Yellow-bellied marmots can become habituated to human presence on hiking trails, but only to an extent. Constant vigilance of people nearby may cause the mammals to miss important meals before hibernation.
“Marmots decreased their rate of body mass over time, maybe because of increased vigilance,” said Kenta Uchida, who is starting as a postdoctoral researcher at the University of Tokyo and the Japan Society for Promotion of Science. “They don’t have enough time to forage and get fat.”
Uchida was interested in studying how animals adapt to urban or outdoor recreation areas. He decided to study this in yellow-bellied marmots (Marmota flaviventer), a species found widely in western states in high elevation areas.
“Marmots are a great system to study how animals respond to humans and understand what is the long term effect of recreation,” he said.
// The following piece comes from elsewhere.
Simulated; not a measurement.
{"material": "amorphous SiO₂/largely crystalline HfO₂ with an oxide layer of 75% Y and 25% Mg", "family": "dipole layers between amorphous silica and largely crystalline hafnia", "design": {"dopant": "Mg", "codopant": "Y", "share": 75}, "added_cations_1e14_per_cm2": {"Mg": 1.81, "Y": 5.44}, "method": "Learned potentials made this structure. NEP89 quenched the two films, and PET-MAD relaxed them, and then, with every mass set to 25 u, melted the middle of the stack at 5000 K, held it at 3200 K for 4.5 ps, cooled it to 1400 K in 9 ps and then to 100 K, and relaxed it. r²SCAN at 500 eV (PAW, Γ point, dipole correction) then relaxed it for up to 12 steps, towards 0.12 eV/Å. Atoms tagged 0 stayed where the potentials put them, and those tagged 2 moved as one body. The undoped stacks' and crystalline oxides' values were calculated beforehand in the DFT code, with the same PAW files. A threshold shift is the vacuum step of a blank, which is the same stack with a layer of HfO₂, less this stack's.", "check_against_measurements": "This method missed its check: for six elements, differences between mean shifts were 0.32 V off, where 0.25 was allowed and predicting no change gives 0.44. That supports a large change's direction, and not its size. The other quantities are unchecked. Measured with Y alone, in other stacks: −0.14 V for 0.1 nm of its oxide, and −0.22 V for 0.7 nm (Zheng et al., IEEE Transactions on Electron Devices, 2022).", "limits": "There is no silicon channel, gate metal or fixed charge, and the layer was put at the interface by hand. The potentials have no explicit long-range electrostatics. PET-MAD's energies favour large dipoles more than r²SCAN's do, so it probably exaggerates differences between layers. The slab's free faces can set its gap. The melt's height is fixed by an assumed volume for each oxide, which the added thickness mostly repeats.", "note": "This is one small glass. Its step scatters from glass to glass by 0.6 to 1.2 V, depending on the layer, so only the mean of many is a prediction. A state's shares are as the DFT code divides it among the atoms, and another division would give other shares.", "zero_of_the_shifts": "The blank only adds HfO₂ to HfO₂, which should shift nothing, yet its vacuum step lies 0.26 ± 0.05 V from that of the stack with no layer, for an unknown cause. So the zero of these shifts is unsure by about that much, and those from the blank were mostly more negative than the measured ones.", "threshold_shift_of_all_cells_V": {"mean": -0.417, "standard_error": 0.074, "cells": 127, "mean_from_the_stack_with_no_layer": -0.151}, "r2SCAN": {"vacuum_step_hafnia_less_silica_eV": -0.206, "slab_gap_eV": 3.945, "highest_filled_state_shares": {"O": 0.95, "Si": 0.0, "Hf": 0.05, "Y": 0.0, "Mg": 0.0}, "lowest_empty_state_shares": {"O": 0.59, "Si": 0.21, "Hf": 0.06, "Y": 0.12, "Mg": 0.02}, "threshold_shift_V": -1.411, "largest_force_left_eV_per_angstrom": 0.075, "dopants": {"Mg": {"effective_coordination_number": 3.9, "oxygen_bond_angstrom": 1.97, "share_of_its_oxygens_on_Si": 0.44, "share_of_its_oxygens_on_Hf": 0.67}, "Y": {"effective_coordination_number": 5.07, "oxygen_bond_angstrom": 2.261, "share_of_its_oxygens_on_Si": 0.65, "share_of_its_oxygens_on_Hf": 0.52}}, "Si_O_Si_bridges": 39, "oxygens_on_one_Si": 18, "O_O_bonds": 0}, "structure_from_the_learned_potentials": {"cell_angstrom": [10.5, 10.5, 29.0], "elements": "O O O O Si O Si O O O O O Si O O Si Si Si O Si Si O O O Si O Si O O Si O O O Si O O O O O Si Si O O Si O O O O O Si Si O O O O O O Si Si O Si O O O Si Si O O Si O O Si O O Hf Hf O O O O O O O O O Hf Hf O Hf O Hf Hf Hf Hf O O Hf O Hf O O O O O O O O Hf Hf O Hf Hf Hf O O O Hf O O O O O O Hf O Hf O O O O O O Hf Hf O O O Hf O O O O Hf Hf Y O O Y Y O Mg O O Y O O Y Mg O O O Y O", "tags": "1011000011011110101110010000111011011111000100010111010000001110010100101121121211222112121112222122121112122222112222212112111112122121111222121111111111111111111", "positions_angstrom": [[4.257, 8.021, 10.445], [8.443, 6.073, 7.928], [5.785, 3.883, 11.942], [5.013, 10.134, 11.719], [9.724, 2.888, 8.409], [2.887, 0.908, 8.114], [4.263, 3.494, 7.081], [10.034, 6.24, 5.918], [0.501, 9.71, 10.215], [0.654, 1.557, 11.564], [4.219, 4.968, 6.415], [9.228, 6.324, 10.591], [3.705, 1.75, 9.283], [4.812, 5.456, 10.208], [4.176, 4.389, 16.518], [7.697, 0.242, 5.939], [0.836, 1.637, 13.193], [8.454, 5.959, 6.295], [6.825, 1.304, 11.71], [2.002, 5.864, 12.231], [6.195, 5.056, 10.92], [3.634, 6.554, 8.276], [2.22, 6.694, 6.112], [9.154, 10.368, 11.718], [1.938, 1.7, 7.027], [7.77, 4.581, 5.704], [6.352, 8.117, 6.198], [4.83, 7.526, 6.054], [7.393, 4.595, 9.861], [5.924, 0.516, 10.651], [0.887, 1.589, 16.013], [3.028, 2.708, 6.325], [8.908, 8.736, 9.026], [8.762, 5.378, 9.357], [8.655, 2.882, 7.222], [9.451, 1.679, 9.57], [6.842, 6.381, 11.633], [1.548, 4.334, 12.356], [3.236, 1.928, 10.786], [10.1, 0.688, 10.699], [7.491, 9.409, 8.582], [9.236, 10.458, 5.495], [0.541, 7.594, 8.013], [8.434, 6.349, 12.065], [6.641, 9.567, 5.466], [3.904, 3.24, 8.674], [10.012, 4.357, 9.044], [6.864, 9.802, 10.033], [6.643, 8.289, 7.781], [3.723, 6.602, 9.877], [0.977, 0.121, 16.691], [2.541, 8.999, 12.231], [7.672, 0.173, 7.573], [8.757, 7.805, 12.724], [0.144, 10.117, 7.78], [0.609, 8.67, 5.612], [5.844, 3.1, 6.91], [0.024, 8.908, 8.861], [0.727, 7.261, 6.412], [7.322, 1.73, 5.387], [4.464, 6.717, 13.97], [7.581, 0.011, 14.478], [2.309, 6.3, 10.661], [1.306, 0.767, 5.855], [0.179, 10.134, 6.15], [4.056, 8.804, 11.869], [0.671, 2.4, 7.828], [3.467, 7.055, 15.181], [3.73, 6.478, 6.679], [7.495, 7.1, 5.653], [5.199, 1.084, 9.357], [7.357, 3.101, 6.293], [7.256, 8.454, 18.893], [0.121, 1.914, 20.005], [7.579, 7.055, 23.185], [1.299, 3.714, 19.427], [0.892, 6.699, 13.05], [8.727, 1.805, 23.613], [5.163, 5.192, 19.968], [9.053, 3.556, 21.8], [6.79, 2.78, 14.738], [10.296, 8.766, 19.948], [3.477, 5.301, 23.611], [1.079, 3.552, 21.607], [1.04, 8.804, 23.566], [2.734, 2.807, 16.253], [9.291, 1.943, 18.463], [8.728, 8.803, 23.613], [6.182, 3.535, 19.378], [6.328, 3.557, 21.6], [6.118, 1.4, 16.116], [2.936, 5.94, 16.778], [3.549, 8.926, 18.048], [7.579, 3.555, 23.187], [3.483, 8.808, 23.609], [6.287, 8.806, 23.554], [4.919, 8.807, 22.08], [0.209, 0.266, 18.129], [10.171, 8.805, 22.091], [3.482, 1.805, 23.609], [8.838, 4.932, 16.079], [3.798, 3.555, 21.792], [8.11, 0.444, 19.093], [7.053, 5.594, 18.166], [2.504, 2.674, 18.211], [3.803, 7.056, 21.8], [2.007, 7.628, 17.521], [4.918, 1.807, 22.08], [7.582, 0.054, 23.186], [1.038, 1.806, 23.568], [10.17, 1.806, 22.092], [2.332, 3.554, 23.19], [6.249, 10.388, 19.408], [10.237, 9.722, 16.009], [9.051, 7.058, 21.795], [6.282, 5.306, 23.557], [2.332, 7.055, 23.191], [6.329, 7.054, 21.598], [1.081, 7.058, 21.606], [2.223, 5.436, 18.82], [3.802, 0.058, 21.793], [10.425, 3.614, 17.939], [3.553, 5.794, 12.887], [2.337, 0.054, 23.192], [9.99, 2.454, 13.825], [5.94, 6.988, 19.273], [5.392, 1.758, 19.919], [8.165, 3.47, 19.191], [4.287, 1.745, 15.597], [1.034, 5.309, 23.558], [8.711, 5.009, 12.92], [8.725, 5.308, 23.61], [4.916, 5.304, 22.082], [9.089, 5.186, 18.066], [6.286, 1.808, 23.554], [4.956, 8.823, 19.886], [10.375, 5.336, 19.934], [1.071, 7.152, 19.345], [9.954, 6.987, 17.989], [9.055, 0.055, 21.8], [1.081, 0.054, 21.611], [6.33, 0.054, 21.6], [9.325, 0.8, 15.001], [10.166, 5.308, 22.086], [9.153, 9.038, 18.126], [2.494, 10.184, 16.871], [6.173, 2.839, 17.458], [10.368, 4.679, 14.383], [3.509, 3.299, 12.349], [0.458, 0.13, 13.724], [1.094, 10.409, 19.769], [2.361, 8.924, 19.586], [2.236, 2.203, 13.734], [7.314, 9.514, 12.588], [4.572, 7.148, 17.82], [1.678, 4.607, 15.773], [0.437, 8.807, 12.497], [7.213, 2.923, 12.848], [5.778, 5.957, 14.434], [4.91, 8.07, 13.088], [5.398, 10.384, 17.576], [6.477, 4.64, 15.949], [8.472, 1.46, 16.633]]}, "structure_after_r2SCAN": {"cell_angstrom": [10.5, 10.5, 29.0], "elements": "O O O O Si O Si O O O O O Si O O Si Si Si O Si Si O O O Si O Si O O Si O O O Si O O O O O Si Si O O Si O O O O O Si Si O O O O O O Si Si O Si O O O Si Si O O Si O O Si O O Hf Hf O O O O O O O O O Hf Hf O Hf O Hf Hf Hf Hf O O Hf O Hf O O O O O O O O Hf Hf O Hf Hf Hf O O O Hf O O O O O O Hf O Hf O O O O O O Hf Hf O O O Hf O O O O Hf Hf Y O O Y Y O Mg O O Y O O Y Mg O O O Y O", "tags": "1011000011011110101110010000111011011111000100010111010000001110010100101121121211222112121112222122121112122222112222212112111112122121111222121111111111111111111", "positions_angstrom": [[4.389, 8.08, 10.369], [8.443, 6.073, 7.928], [5.935, 3.985, 11.927], [5.066, 10.206, 11.676], [9.724, 2.888, 8.409], [2.887, 0.908, 8.114], [4.263, 3.494, 7.081], [10.034, 6.24, 5.918], [0.49, 9.674, 10.226], [0.795, 1.591, 11.349], [4.219, 4.968, 6.415], [9.329, 6.375, 10.528], [3.754, 1.732, 9.26], [4.896, 5.502, 10.164], [4.384, 4.128, 15.873], [7.697, 0.242, 5.939], [1.031, 1.645, 12.967], [8.454, 5.959, 6.295], [6.881, 1.421, 11.551], [2.204, 5.854, 12.19], [6.28, 5.144, 10.885], [3.634, 6.554, 8.276], [2.22, 6.694, 6.112], [9.203, 10.464, 11.786], [1.938, 1.7, 7.027], [7.77, 4.581, 5.704], [6.352, 8.117, 6.198], [4.83, 7.526, 6.054], [7.458, 4.622, 9.85], [5.966, 0.571, 10.588], [1.041, 1.361, 15.708], [3.028, 2.708, 6.325], [8.908, 8.736, 9.008], [8.81, 5.404, 9.341], [8.655, 2.882, 7.222], [9.434, 1.67, 9.554], [6.951, 6.489, 11.537], [1.833, 4.302, 12.203], [3.412, 1.901, 10.798], [10.134, 0.688, 10.676], [7.491, 9.409, 8.582], [9.236, 10.458, 5.495], [0.541, 7.594, 8.013], [8.536, 6.349, 11.996], [6.641, 9.567, 5.466], [3.904, 3.24, 8.674], [10.012, 4.357, 9.044], [6.898, 9.805, 10.035], [6.643, 8.289, 7.781], [3.811, 6.658, 9.856], [1.164, -0.176, 16.205], [2.666, 8.913, 12.2], [7.672, 0.173, 7.573], [8.897, 7.772, 12.692], [0.144, 10.117, 7.78], [0.609, 8.67, 5.612], [5.844, 3.1, 6.91], [0.024, 8.908, 8.861], [0.727, 7.261, 6.412], [7.322, 1.73, 5.387], [4.736, 6.741, 13.866], [7.61, -0.118, 14.326], [2.408, 6.401, 10.648], [1.306, 0.767, 5.855], [0.179, 10.134, 6.15], [4.18, 8.836, 11.81], [0.671, 2.4, 7.828], [3.765, 7.084, 15.088], [3.73, 6.478, 6.679], [7.495, 7.1, 5.653], [5.234, 1.034, 9.242], [7.357, 3.101, 6.293], [7.511, 8.132, 18.406], [0.51, 1.564, 19.588], [7.959, 6.721, 22.789], [1.63, 3.387, 19.031], [1.048, 6.591, 13.047], [9.107, 1.471, 23.216], [5.455, 4.867, 19.587], [9.433, 3.223, 21.404], [7.049, 2.651, 14.451], [10.643, 8.453, 19.55], [3.857, 4.968, 23.214], [1.459, 3.218, 21.211], [1.42, 8.471, 23.169], [2.943, 2.544, 15.805], [9.626, 1.604, 18.088], [9.108, 8.469, 23.217], [6.495, 3.229, 19.007], [6.708, 3.223, 21.204], [6.313, 1.179, 15.729], [3.188, 5.646, 16.481], [3.806, 8.632, 17.47], [7.959, 3.221, 22.79], [3.863, 8.475, 23.213], [6.666, 8.473, 23.158], [5.299, 8.473, 21.683], [0.485, -0.125, 17.694], [10.55, 8.472, 21.694], [3.862, 1.472, 23.212], [9.07, 4.71, 15.788], [4.178, 3.221, 21.396], [8.399, 0.106, 18.642], [7.342, 5.259, 17.865], [2.817, 2.386, 17.777], [4.183, 6.722, 21.404], [2.178, 7.315, 17.115], [5.298, 1.473, 21.683], [7.962, -0.28, 22.79], [1.418, 1.473, 23.171], [10.55, 1.472, 21.696], [2.712, 3.22, 22.793], [6.524, 10.066, 18.994], [10.361, 9.503, 15.501], [9.431, 6.724, 21.398], [6.662, 4.972, 23.161], [2.712, 6.721, 22.794], [6.709, 6.72, 21.202], [1.461, 6.724, 21.21], [2.564, 5.133, 18.44], [4.182, -0.276, 21.396], [10.725, 3.307, 17.582], [3.764, 5.842, 12.81], [2.717, -0.279, 22.795], [10.165, 2.416, 13.573], [6.205, 6.693, 18.928], [5.719, 1.433, 19.528], [8.473, 3.1, 18.812], [4.509, 1.488, 15.13], [1.414, 4.976, 23.162], [8.783, 4.942, 12.738], [9.104, 4.974, 23.213], [5.296, 4.971, 21.685], [9.372, 4.851, 17.772], [6.666, 1.474, 23.157], [5.296, 8.505, 19.522], [10.728, 5.011, 19.551], [1.368, 6.859, 18.956], [10.217, 6.655, 17.66], [9.435, -0.279, 21.404], [1.461, -0.28, 21.214], [6.71, -0.279, 21.204], [9.451, 0.703, 14.633], [10.546, 4.975, 21.689], [9.427, 8.687, 17.722], [2.674, 9.828, 16.267], [6.334, 2.634, 17.087], [10.563, 4.606, 14.195], [3.795, 3.302, 12.326], [0.74, 0.131, 13.463], [1.428, 10.11, 19.35], [2.729, 8.681, 19.068], [2.405, 2.198, 13.585], [7.34, 9.388, 12.466], [4.814, 6.803, 17.497], [1.857, 4.414, 15.485], [0.574, 8.713, 12.524], [7.483, 3.008, 12.61], [6.08, 6.005, 14.269], [5.125, 8.116, 12.974], [5.607, 10.11, 17.169], [6.715, 4.468, 15.665], [8.714, 1.344, 16.278]]}, "run_times": ["melt and quench of 2 cells with the learned potential PET-MAD, 64 runs (163 atoms): 2,088 to 6,359 s each on 4 vCPUs (AMD EPYC, Intel Xeon).", "r²SCAN relaxation, 127 runs (163 atoms): 118 to 863 s each on 16 vCPUs (AMD EPYC, Intel Xeon).", "HSE06 single point, 4 runs (163 atoms): 732 to 803 s each on 16 vCPUs (AMD EPYC, Intel Xeon)."]}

In research presented at The Wildlife Society’s virtual 2021 Annual Conference, Uchida, who was a postdoctoral researcher at the University of California, Los Angeles at the time of the study, and his colleagues analyzed previously collected marmot data. From 2002 to 2018, the team captured marmots in Crested Butte, Colorado and marked their fur so they could identify them later. They recorded the distance that they could approach marmots before the animals ran away. The researchers also watched marmots from afar using binoculars and recorded how much time the mammals spent watching for potential threats versus how long they focused on eating. The records also included measurements of marmot body mass. Uchida himself added some of his own information to the database in 2020 and 2021, though these later years weren’t included in this research.
Uchida and his colleagues found that in areas with more human disturbance, marmots fled from humans at lesser distances. But marmots in these highly disturbed areas also spent more time being vigilant than those in wilder areas.
Marmots in areas frequented by humans also gained less body mass during the summer, the team found. That suggests that even though the animals may not flee from humans as quickly, increased vigilance may be taking time away from their feeding schedule.
“We think that habituation doesn’t necessarily mean they increase their individual fitness or that they are less stressed around humans because they increase their vigilance,” Uchida said.
He said that the research shows that while animals might get used to humans being around, this may come with extra costs. In the case of marmots, it could affect long-term survival or fitness, since the mammals need to eat a lot to fatten up for hibernation over the winter.
Uchida added that the framework for this long-term study could also be applied to other animals to determine if human presence could affect populations.